Jan's Cinnamon and Maple Swirl "Better"-Cream Coffee Cake

Jan's Cinnamon and Maple Swirl "Better"-Cream Coffee Cake

This is a large coffee cake filled with cinnamon and a delicate crumb topping. Lactaid® Cottage Cheese transforms into ‘Better’ Cream that substitutes for sour cream, creating a moist and tender cake.

Prep Time:
30 mins
Cook Time:
60 mins
Total Time:
1 hr 30 mins
Yield:
16 servings
Servings:
16

Ingredients

Swirl

  • 1 cup brown sugar, packed
  • 2 tablespoons ground cinnamon
  • 3 teaspoons unsweetened cocoa powder
  • ¼ teaspoon salt

Topping

  • ½ cup white sugar
  • ½ cup flour
  • ¾ cup ground cinnamon
  • 3 tablespoons non-dairy butter or margarine, melted

Cake

  • 1 ½ cups LACTAID® Lowfat Milk
  • 3 teaspoons lemon juice
  • 2 teaspoons cream of tartar
  • ¾ cup LACTAID® Cottage Cheese
  • 1 ½ cups white sugar
  • 1/3 cup brown sugar
  • ¾ cup non-dairy butter or margarine, softened
  • 4 large eggs
  • 4 cups all-purpose flour, divided
  • 3 teaspoons vanilla extract
  • 2 teaspoons maple extract
  • ½ teaspoon salt
  • 3 teaspoons baking powder

Directions

Step 1
Preheat oven to 350 degrees F (175 degrees C).
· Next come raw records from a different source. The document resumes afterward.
## F2S3SnSr2 in Pnma, No. 62, single point on the r2SCAN geometry
PBE0 results
theoretical bandgap energy: 3.92 eV
experimental value: F2S3SnSr2 (orthorhombic): band gap 3.06 eV

## orthorhombic Se2Si
revPBE results
remark: it relaxed far from the starting structure
cell volume per atom: 57.5 A^3/atom
experimental value: volume 28.28 Å³/atom (diffraction)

Simulation summary

DFT-r2SCAN run on YMn8Al4 (I-4m2, #119) finished: maximum atomic magnetic moment μ_max = 3.51 μB, μ_0M_s = 0.00 T, modulus of the electron spin polarization P(E_F) = 0.0 %, ferromagnetic stabilization energy relative to the lowest competing magnetic order = -195 meV per magnetic atom
r2SCAN+U+rVV10 run on NiCrOF5 (Pc, #7) finished: volumetric mass density = 4.02 g/cm^3, formation energy ΔE_cp relative to the most competing phases = 125 meV atom⁻¹
DFT-PBE run on MnMoS4 (manganese tetrathiomolybdate) (I-4, #82) finished: V/N = 27 A^3/atom
DFT-HSE06 run on Ba2PbTeO6 (I4/m, #87) finished: formation enthalpy = -1.9 eV/atom
DFT-HSE06 run on Na3BeCl5 (Fm-3m) finished: calculated smallest direct gap = 5.71 eV
DFT-r2SCAN run on Be2B2PN5 (C2, #5) finished: volumetric mass density = 3.36 g/cm^3, formation energy ΔE_cp relative to the most competing phases = 108 meV atom⁻¹, E_coh per atom = 5.88 eV/atom
r2SCAN+U run on Na2MnIrO6 (C2/m) finished: net magnetization = 0.0 Bohr magnetons per atom
DFT-r2SCAN run on TiMo4As4 (Cm) finished: volumetric mass density = 7.91 g/cm^3, E_coh per atom = 4.76 eV/atom, DOS(E_F) = 0.42 per eV per atom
Calculated properties

r2SCAN predicts that Cs4TlF5 (space group I4) has a lattice constant a of 9.288 angstrom, a lattice parameter c of 6.035 angstrom, a density of 5.301 g/cm³ and a nearest-neighbor distance averaged over all atoms of 2.783 angstrom.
Formula, Space group, System, Functional, Remark, Result, lab value
Ga5NP2As2, R3m, -, DFT (PBEsol), -, heat of formation -0.2 eV per atom, -
CdO, Fm-3m, +0.75% uniaxial strain along [001], DFT-LDA, -, volume per atom 13 Å³/atom, unstrained CdO (Fm-3m): volume = 12.95 Å³/atom (diffraction)
CoGaGe, P4/nmm, +1.2% biaxial strain in the (001) plane, DFT-LDA, -, mean density of states in a window of roughly ±0.2 eV centred on E_F 0.664 states/eV per atom, -
TiRh4Zn2Ge, P4/mmm, "33% unlike-species pairs, P4/mmm ordering", r2SCAN meta-GGA, -, lattice parameter along the a axis 4.237 Å; cell length c 6.066 Å; crystallographic density D_x 10.11 g/cm^3; average nearest-neighbour interatomic distance 2.599 Å, -
CuGeF4, C2/c, under 9 GPa pressure, DFT (PBEsol), -, volume per atom 11 Å³/atom, -
orthorhombic silicon disulfide, -, "ε = +2% along [001], all other strain components zero", r2SCAN+D3(BJ), -, theoretical bandgap energy 3.2 eV, -
Ti5Pt11, P4mm, fixed Ti5Al11 cell, OFR2, -, theoretical bandgap energy 0.0 eV, -
MnAl2TiO6, R3, (0001) in-plane biaxial strain of +0.5%, PBEsol+DMFT, not the ground state, theoretical bandgap energy 3.5 eV, -
Hf4TeSe3, C2, "+1.6% equibiaxial strain in (010), other strain components zero", r2SCAN meta-GGA, -, theoretical bandgap energy 0.0 eV, -
Rh3In4, R-3m, -, r2SCAN meta-GGA, -, volume per atom 18 Å³/atom, -
IrN2, P21/c, -, DFT (PBEsol), -, theoretical bandgap energy 0.4 eV, -
Th3P4-type U3Sb4, -, (111) in-plane biaxial strain of +0.8%, PET-OMat-S+D3(BJ) (machine-learned potential), -, volume per atom 26 Å³/atom, unstrained U3Sb4 (I-43d): volume = 27.02 Å³/atom (diffraction)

First-principles data

Formula; Space group; System; observed; Method; Remark; Computed band gap [eV]
beta-silicon nitride; -; under biaxial strain of +3% in the (112̄0) plane; unstrained Si3N4 (amorphous): band gap = 5.0 eV (stoichiometric); HSE; -; 5.17
Ba2HfPbO6; P4/mmm; +1.5% biaxial strain in the (001) plane; -; HSE06@PBE; doubtful: the step to a band edge, which was taken from another method's bands, may not hold here; 1.80
lead(II) oxide (PbO); -; 2D sheet; -; HSE; -; 3.55
Sb₂STe₂; -; 2D sheet, +2.4% in-plane biaxial strain; -; r²SCAN; -; 1.00
Ge3Si5; Pmm2; +1.5% biaxial strain in the (001) plane; -; HSE; doubtful: the step to a band edge, which was taken from another method's bands, may not hold here; 0.86
θ-Al2O3; C2/m; -; band gap = 7.4 eV (θ); GW (G0W0@PBE); -; 7.21
Ba2SnTiO6; Pmm2; -; -; LDA; -; 1.54
trigonal MgZn₂Te₃; #156; -; -; HSE06@PBE; -; 2.23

Grease and flour a 10-cup Bundt pan.

Step 2
Mix white sugar, flour, 3/4 cup cinnamon, and 3 tablespoons non-dairy butter together in a stand mixer until well blended. Transfer to a bowl.

Step 3
Mix 1 cup brown sugar, 2 tablespoons cinnamon, cocoa powder, and 1/4 teaspoon salt together in a stand mixer until well blended. Transfer to a separate bowl.

Step 4
Measure 1 1/2 cups Lactaid® milk in a 2-cup measuring cup. Stir in lemon juice and cream of tartar.

Step 5
Mix cottage cheese, 1 1/2 cups white sugar, and 1/3 cup brown sugar together in a stand mixer. Whip until mixture is smooth and creamy. Add non-dairy butter or margarine and whip until smooth. Add eggs one at a time, beating well before adding the next one. Mix in vanilla and maple extracts and salt. Mix in 2 cups flour.

Step 6
Pour milk mixture into the mixer; mix well. Add remaining 2 cups flour and baking powder; blend well.

Step 7
Pour 1/3 of batter in prepared Bundt pan. Top with 1/2 of the swirl mixture.

Step 8
Pour another 1/3 of the batter over the filling. Top with remaining swirl mixture. Evenly pour in remaining batter.

Step 9
Gently swirl the batter with a knife being careful not to overdo the swirl. Top the batter with the cinnamon topping.

Step 10
Bake in preheated oven until a toothpick inserted in the center comes out clean, 60 to 90 minutes. Cool and remove from pan.

Cook’s Note:

You can add blueberries or other fruits to change the base recipe into a nice brunch coffee cake. Add nuts or mini chocolate chips or coconut–be creative.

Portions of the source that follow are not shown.